Skip to content

Slurm Job Scheduler

Overview

In an HPC cluster, the users’ tasks to be done on compute nodes are controlled by a batch queuing system. Queuing systems manage job requests (shell scripts generally referred to as jobs) submitted by all users on Talon 3. In other words, to get your computations done by the cluster, you must submit a job request to a specific batch queue. The scheduler will assign your job to a compute node in the order determined by the policy on that queue and the availability of an idle compute node. Currently, Talon 3 resources have several policies in place to help guarantee fair resource utilization from all users.

The SLURM Workload Manger is userd to control how jobs are dispatched on the compute nodes.
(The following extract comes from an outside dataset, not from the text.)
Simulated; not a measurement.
{"formula": "Ba2Pt4AgGa3", "space_group": "P-4m2", "property": "plasma frequency and Fermi velocity", "method": {"name": "r²SCAN", "program": "The DFT code and BoltzTraP2 26.3.1", "known_error": "In our tests on 28 metals, its plasma frequencies missed the measured ones by 13% in the median and were mostly too high, most of all in the magnets Fe and FeSn, at 1.7 and 2.6 times the measured."}, "notes": ["BoltzTraP2 interpolated the bands from 105 irreducible k-points. The sums over the Fermi surface are at 300 K, without spin–orbit coupling. The plasma frequency is Drude's, unscreened. All electrons are taken to have one mean free path λ, which isn't calculated. Correlations that make electrons heavier are left out."], "values": {"plasma_frequency_eV": 4.19, "rms_fermi_velocity_1e5_m_per_s": 5.76, "resistivity_times_mean_free_path_1e-16_ohm_m2": 17.2, "lowest_plasma_frequency_eV": 2.8, "highest_plasma_frequency_eV": 4.74, "resistivity_times_mean_free_path_along_best_axis_1e-16_ohm_m2": 13.6, "resistivity_times_mean_free_path_along_worst_axis_1e-16_ohm_m2": 36.3}, "structure": {"cell": {"a": 4.508, "c": 10.49}, "sites": [["Ba", "2g", 0, 0.5, 0.2484], ["Pt", "1a", 0, 0, 0], ["Pt", "1b", 0.5, 0.5, 0], ["Pt", "2g", 0, 0.5, 0.6433], ["Ag", "1c", 0.5, 0.5, 0.5], ["Ga", "1d", 0, 0, 0.5], ["Ga", "2g", 0, 0.5, 0.8855]], "relaxed_in": "r²SCAN", "starting_structure": "a calculated one from the Alexandria database"}, "ground_state": {"method": "r²SCAN", "program": "dft", "energy_above_hull_meV_per_atom": 64, "magnetic_order": "none"}, "notes_on_the_results": {"notes": ["The plasma frequency is 4.74 eV in the ab plane and 2.80 along c, with a root mean square of 4.19. On their own k-mesh, these sums have 0.43 states per eV and atom at the Fermi level.", "The resistivity times λ is 13.6 × 10⁻¹⁶ Ω m² in the ab plane and 36.3 along c, with a harmonic mean of 17.2."]}, "run_times": {"this_property": ["r²SCAN single point with band energies (10 atoms, 216 k-points, bands at 50 k-points): 31 s on 4 vCPUs (AMD EPYC).", "r²SCAN single point with band energies, 2 runs (10 atoms, 216 k-points): 11 s (bands at 105 k-points) and 21 s (bands at 320 k-points) on 16 vCPUs (AMD EPYC).", "BoltzTraP2, band interpolation and Boltzmann transport, 2 runs (10 atoms, 9 bands): 6 s (50 irreducible k-points) and 7 s (105 irreducible k-points) on 4 vCPUs (AMD EPYC).", "Together these used 11 vCPU-minutes."]}}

Basic Information about Slurm

The Slurm Workload Manager (formally known as Simple Linux Utility for Resource Management or SLURM), or Slurm, is a free and open-source job scheduler for Linux and Unix-like kernels, used by many of the world’s supercomputers and computer clusters. It provides three key functions. First, it allocates exclusive and/or non-exclusive access to resources (computer nodes) to users for some duration of time so they can perform work. Second, it provides a framework for starting, executing, and monitoring work (typically a parallel job such as MPI) on a set of allocated nodes. Finally, it arbitrates contention for resources by managing a queue of pending jobs. Slurm is the workload manager on about 60% of the TOP500 supercomputers, including Tianhe-2 that, until 2016, was the world’s fastest computer. Slurm uses a best fit algorithm based on Hilbert curve scheduling or fat tree network topology in order to optimize locality of task assignments on parallel computers.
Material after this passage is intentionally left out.